The "PLAI" book explains how to do it trough a rewrite/desugaring transformation: [0]
The heart of [a CPS] transformation is [...] to turn every one-argument function, f, into one with an extra argument. This extra argument is the continuation, which represents the rest of the computation. The continuation is itself a function of one argument. This argument takes the value that would have been returned by f and passes it to the rest of the computation. f, instead of returning a value, instead passes the value it would have returned to its continuation.
CPS is a general transformation, which we can apply to any program. Because it’s a program transformation, we can think of it as a special kind of desugaring: in particular, instead of transforming programs from a larger language to a smaller one (as macros do), or from one language to entirely another (as compilers do), it transforms programs within the same language: from the full language to a more restricted version that obeys the [... CPS pattern]. As a result, we can reuse an evaluator for the full language to also evaluate programs in the CPS subset.
There's a more terse description on this site too [1]. And I have to agree with this:
[...] there are many methods for transforming into CPS [... but] learning CPS transformation remains difficult.
Also I remember stumbling upon this article [2] which kind of gave me an excuse to not pay too much attention to CPS :-) (...but not really :-p, mostly the subject got too hairy for me and I lost interest :-p). If I remember right, the article argues in favor of "delimited continuations" as opposed to implementing full general call/cc.
This doesn't go into detail of how to make stackfull continuations work (and indeed when it is necessary to make a new stack).
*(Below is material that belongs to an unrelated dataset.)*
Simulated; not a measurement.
{"formula": "InGaS3", "space_group": "Cmc2_1", "property": "point defect", "of": {"defect": "Ga vacancy"}, "method": {"name": "HSE06 supercell at one k-point, with the atoms held where r²SCAN+rVV10 left them after a search in PBEsol, and corrected for its size", "program": "VASP 6.6.1, with our DFT code for the band gap and the permittivities, and pydefect 0.10.1 for the correction", "known_error": "This sort of defect wasn't checked systematically, but donors' levels deeper than 0.1 eV were 0.3 eV from measured ones on average, and anion vacancies' 0.5 eV."}, "notes": ["Charges from +3 to −3 were calculated, in a supercell of 50 atoms whose images lie 9.7 Å apart. There, at one mean-value k-point, away from Γ, VASP relaxed 45 defect structures with PBEsol, and then, with r²SCAN+rVV10, the best at each charge that the defect held. A relaxation stops, often at its first step in the second functional, once it is predicted to gain under 4 meV more in the first or 8 meV in the second, and that gain is counted. One that runs out of steps may have up to 50 meV left. The size correction (after Kumagai and Oba) uses a static permittivity of 6.7 to 12.6 by axis.", "At a charge of −1 or above, the vacancy's holes can bond the anions around it in many ways. So further starting structures brought those anions together, or moved one towards the empty site. The most promising new structures, if any, were also relaxed in r²SCAN+rVV10, and count where it finds them clearly lower. A still lower one isn't ruled out.", "Only the nearest neighbours are listed, so longer bonds may be left out.", "The remaining notes are on the crystal's structure and ground state.", "The gap in r²SCAN+rVV10 is typically 20 to 30% too narrow, by our tests."], "caution": "Some of these results are doubtful; see the notes after them.", "values": {"host_band_gap_eV": 2.77, "stable_charges": [3, 1, -1, -3], "transition_levels": [{"charges": "+3/+1", "above_valence_band_eV": 0.81, "below_conduction_band_eV": 1.96}, {"charges": "+1/-1", "above_valence_band_eV": 1.71, "below_conduction_band_eV": 1.06}, {"charges": "-1/-3", "above_valence_band_eV": 1.9, "below_conduction_band_eV": 0.87}]}, "structure": {"cell": {"a": 3.763, "b": 19.235, "c": 6.157}, "sites": [["In", "4a", 0, 0.1667, 0], ["Ga", "4a", 0, 0.3856, 0.0555], ["S", "4a", 0, 0.0646, 0.7064], ["S", "4a", 0, 0.2797, 0.2402], ["S", "4a", 0, 0.3969, 0.6948]], "relaxed_in": "r²SCAN+rVV10", "starting_structure": "a calculated one from the Materials Project"}, "ground_state": {"method": "r²SCAN+rVV10", "program": "our DFT code", "energy_above_hull_meV_per_atom": 0, "magnetic_order": "none"}, "notes_on_the_results": {"notes": ["VASP then ran HSE06 on seven of the defect's structures and on the perfect cell, with the atoms held. Those are the states that were stable in r²SCAN or might become so, and the hybrid hasn't tested any other charge. The valence-band top is the perfect cell's highest level, moved by r²SCAN's step from its k-point to the true top, and the gap of 2.8 eV is HSE06's by our DFT code.", "As the Fermi level rises through the gap, the defect's charge goes from +3 to +1, then −1, then −3. (+3/+1) lies 0.81 eV above the valence-band top and 1.96 eV below the conduction-band bottom. It takes more than one electron at once (negative U), and there the charge +2 lies 0.20 eV higher. (+1/−1) lies 1.71 eV above the valence-band top and 1.06 eV below the conduction-band bottom. It takes more than one electron at once (negative U), and there the charge 0 lies 0.49 eV higher. (−1/−3) lies 1.90 eV above the valence-band top and 0.87 eV below the conduction-band bottom. It takes more than one electron at once (negative U), and there the charge −2 lies 0.24 eV higher.", "Counting from the valence-band top, the study from r²SCAN+rVV10's energies, in the same gap, has (+3/+1) at 0.70 eV; (+1/−1) at 1.59 eV; (−1/−3) at 1.80 eV.", "At a charge of −3, its 4 nearest S (at first 2.23 to 2.33 Å away) move by up to 0.6 Å outwards and 0.3 Å inwards. At a charge of −1, one S atom nearby moves 1.3 Å towards the site, and then has 1 S at 2.09 Å, while 2 other S atoms move 0.6 to 0.7 Å. At a charge of +1, one S atom nearby moves 2.9 Å, into the empty site, and then has 2 S at 2.09 Å. At a charge of +3, one S atom nearby moves 1.9 Å, into the empty site, and then has 2 S at 2.01 to 2.08 Å, while one other S atom moves 1.7 Å towards the site, and 4 atoms have between them formed 3 S–S bonds of 2.01 to 2.08 Å.", "HSE06 often makes so wide a gap too narrow, by a few tenths of an eV or, in the widest, by over 2 eV, so levels may lie further from one edge or both than is given, and one just inside the true gap may be missed."]}, "run_times": {"this_property": ["Our DFT code, r²SCAN single point, 2 runs (10 atoms): 9 s (40 k-points) and 22 s (200 k-points) on 4 vCPUs (AMD EPYC).", "Our DFT code, r²SCAN single point with band energies, 3 runs (10 atoms): from 12 s (40 k-points, bands at 14 k-points) to 25 s (40 k-points, bands at 63 k-points) on 4 vCPUs (AMD EPYC), summing to 50 s.", "Our DFT code, HSE06 single point with band energies (10 atoms, 48 k-points, bands at 4 k-points): 66 s on 16 vCPUs (AMD EPYC).", "Our DFT code, r²SCAN DFPT Γ-point phonons, permittivity and Born charges with their ground state (10 atoms, 60 k-points, further k-points of its own for the field's response): 38 s on 16 vCPUs (AMD EPYC).", "pydefect, finite-size charge corrections, 55 runs: 2 to 3 s each on 4 vCPUs, summing to 2.0 min.", "Its runs, timed or not, include those on the perfect crystal, and the semilocal search for the defect's structures."]}}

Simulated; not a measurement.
{"formula": "Cu2GaAlSe2S2", "space_group": "C2", "property": "Seebeck coefficient against doping and temperature", "of": {"carriers": "electrons"}, "method": {"name": "Boltzmann equation at a constant relaxation time, on HSE06's bands with spin–orbit coupling, as our own script fitted them to its levels and r²SCAN's", "program": "The DFT code and BoltzTraP2 26.3.1", "known_error": "In our only tests with gaps over 1 eV in r²SCAN, on three oxides and TiCoSb, whose gaps reach 2.2 eV, it fell short of all 14 measured coefficients, typically by a third."}, "notes": ["BoltzTraP2 interpolated the bands from 446 k-points that symmetry leaves distinct, and misses further points near the edges by about 2 meV.", "Each mass is that of one parabolic band with as many electrons and the same conductivity or Seebeck coefficient.", "The values without an axis are for grains of all orientations side by side. In so low a symmetry the axes are the conductivity's principal ones, which are found anew at each doping and temperature.", "While one sign of carrier conducts, the coefficient depends on how the relaxation time changes with energy, and not on its length. The second set of values has scattering in proportion to the density of states, which in doped crystals missed measurements by more, nearly always falling short, and sometimes had the wrong sign.", "Doping only moves the Fermi level in the static crystal's bands, which is crude at 10²¹ per cm³. Phonon drag and polarons are left out, and whether the crystal can be so doped or so heated isn't calculated.", "The remaining notes are on the crystal's structure and ground state.", "r²SCAN puts Cu's and Ag's filled d levels too high, so such a compound's gap is typically 0.6 to 1.1 eV too narrow, and can close."], "caution": "Some of these results are doubtful; see the notes after them.", "structure": {"cell": {"a": 7.705, "b": 10.788, "c": 5.462, "beta": 135.1}, "sites": [["Cu", "2a", 0, 0, 0], ["Cu", "2b", 0, 0.2795, 0.5], ["Ga", "2a", 0, 0.5131, 0], ["Al", "2b", 0, 0.7711, 0.5], ["Se", "4c", 0.2442, 0.1417, 0.9971], ["S", "4c", 0.249, 0.8897, 0.5072]], "relaxed_in": "r²SCAN", "starting_structure": "a calculated one from the Materials Project"}, "values": {"net_doping_per_cm3": [1e+18, 1e+19, 1e+20, 1e+21], "seebeck_coefficient_microvolt_per_K": {"300 K": [-283, -114, -31, null], "600 K": [-375, -189, -64, null], "900 K": [-434, -244, -104, null]}, "seebeck_coefficient_with_scattering_by_density_of_states_microvolt_per_K": {"300 K": [-232, -75, -8, null], "600 K": [-319, -136, -16, null], "900 K": [-370, -180, -30, null]}, "seebeck_coefficient_by_axis_microvolt_per_K": {"best conducting": {"300 K": [-284, -114, -32, null], "600 K": [-376, -190, -67, null], "900 K": [-437, -246, -108, null]}, "second": {"300 K": [-283, -114, -30, null], "600 K": [-374, -188, -62, null], "900 K": [-432, -241, -99, null]}, "third": {"300 K": [-283, -114, -30, null], "600 K": [-375, -188, -64, null], "900 K": [-434, -243, -104, null]}}, "conductivity_over_relaxation_time_1e18_per_ohm_m_s": {"300 K": [0.14, 1.3, 9.9, null], "600 K": [0.13, 1.2, 9.6, null], "900 K": [0.12, 1.1, 9.1, null]}, "conductivity_over_relaxation_time_by_axis_1e18_per_ohm_m_s": {"best conducting": {"300 K": [0.14, 1.4, 11, null], "600 K": [0.13, 1.3, 10, null], "900 K": [0.12, 1.2, 9.8, null]}, "second": {"300 K": [0.14, 1.3, 9.7, null], "600 K": [0.13, 1.2, 9.4, null], "900 K": [0.12, 1.1, 8.8, null]}, "third": {"300 K": [0.13, 1.3, 9.5, null], "600 K": [0.12, 1.2, 9.2, null], "900 K": [0.11, 1.1, 8.7, null]}}, "fermi_level_above_the_conduction_band_bottom_eV": {"300 K": [-0.02, 0.08, 0.34, null], "600 K": [-0.09, 0.05, 0.32, null], "900 K": [-0.2, 0.0, 0.3, null]}, "conductivity_mass_in_electron_masses": {"300 K": [0.2, 0.21, 0.28, null], "600 K": [0.22, 0.23, 0.29, null], "900 K": [0.24, 0.25, 0.31, null]}, "seebeck_mass_in_electron_masses": {"300 K": [0.19, 0.2, 0.22, null], "600 K": [0.2, 0.2, 0.24, null], "900 K": [0.21, 0.21, 0.27, null]}, "highest_power_factor_over_relaxation_time_1e10_W_per_m_K2_s": {"300 K": 1.7, "600 K": 6.2, "900 K": 16}, "doping_at_that_power_factor_per_cm3": {"300 K": 7e+18, "600 K": 3e+20, "900 K": 3e+20}, "seebeck_coefficient_at_that_power_factor_microvolt_per_K": {"300 K": -135, "600 K": -57, "900 K": -88}, "with_a_coefficient_of_at_least_100_microvolt_per_K": {"highest_power_factor_over_relaxation_time_1e10_W_per_m_K2_s": {"600 K": 4.7, "900 K": 10}, "doping_at_that_power_factor_per_cm3": {"600 K": 2e+19, "900 K": 1e+20}, "seebeck_coefficient_at_that_power_factor_microvolt_per_K": {"600 K": -134, "900 K": -100}}, "gap_of_these_bands_eV": 2.16}, "ground_state": {"method": "r²SCAN", "program": "dft", "energy_above_hull_meV_per_atom": 30, "magnetic_order": "none"}, "notes_on_the_results": {"notes": ["The bands are r²SCAN's, corrected by a fit to HSE06's own levels at 44 k-points. Near the edges the fit misses a point that is left out of it by about 6 meV, on average.", "The bands have a gap of 2.16 eV, against a gap of 1.33 eV in r²SCAN with spin–orbit coupling.", "Within 0.3 eV of their bottom, the conduction bands have minima at Γ (one valley).", "A null Seebeck coefficient at one doping is where the Fermi level would lie over 0.5 eV beyond the gap, which wasn't calculated.", "The highest power factor is sought among the dopings of 10¹⁷ to 10²¹ per cm³ that give the coefficient the carriers' own sign, and leave the Fermi level within 0.5 eV of the gap. At 600 and 900 K it is still rising at one of those limits. At 600 and 900 K its coefficient is under 100 μV/K in size, so the carriers' own conduction of heat would leave a poor thermoelectric."]}, "run_times": {"this_property": ["r²SCAN+SOC single point with band energies, 8 runs (8 atoms, 75 k-points): from 11 s (bands at 5 k-points) to 32 s (bands at 133 k-points) on 16 vCPUs (AMD EPYC), summing to 2.6 min.", "Gaussian-process model of a hybrid's correction to the bands, 3 runs: 2 to 4 s each on 4 vCPUs (Intel Xeon), summing to 9 s.", "HSE06+SOC single point with band energies, 2 runs (8 atoms, 3×3×3 k-mesh, light settings): 83 s (bands at 15 k-points) and 1.7 min (bands at 19 k-points) on 16 vCPUs (AMD EPYC).", "BoltzTraP2, band interpolation and Boltzmann transport (8 atoms, 12 bands, 446 irreducible k-points): 29 s on 4 vCPUs (Intel Xeon).", "BoltzTraP2, band interpolation and search for valleys (8 atoms, 12 bands, 446 irreducible k-points): 27 s on 4 vCPUs (Intel Xeon).", "Together these used 96 vCPU-minutes."]}}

If you're working in C, you need to use inline assembly for this. setjmp and longjmp are not stackfull.
CEK[1] machines are very clean way of implementing continuations or other features that can be implemented in terms of them in a language with no support for lambdas or closures. they are also reasonably fast too. i implemented a simple unlambda[2] interpreter in haskell using the cek/cesk style and it was ~20% faster and more memory efficient than the fastest c interpreter i could find.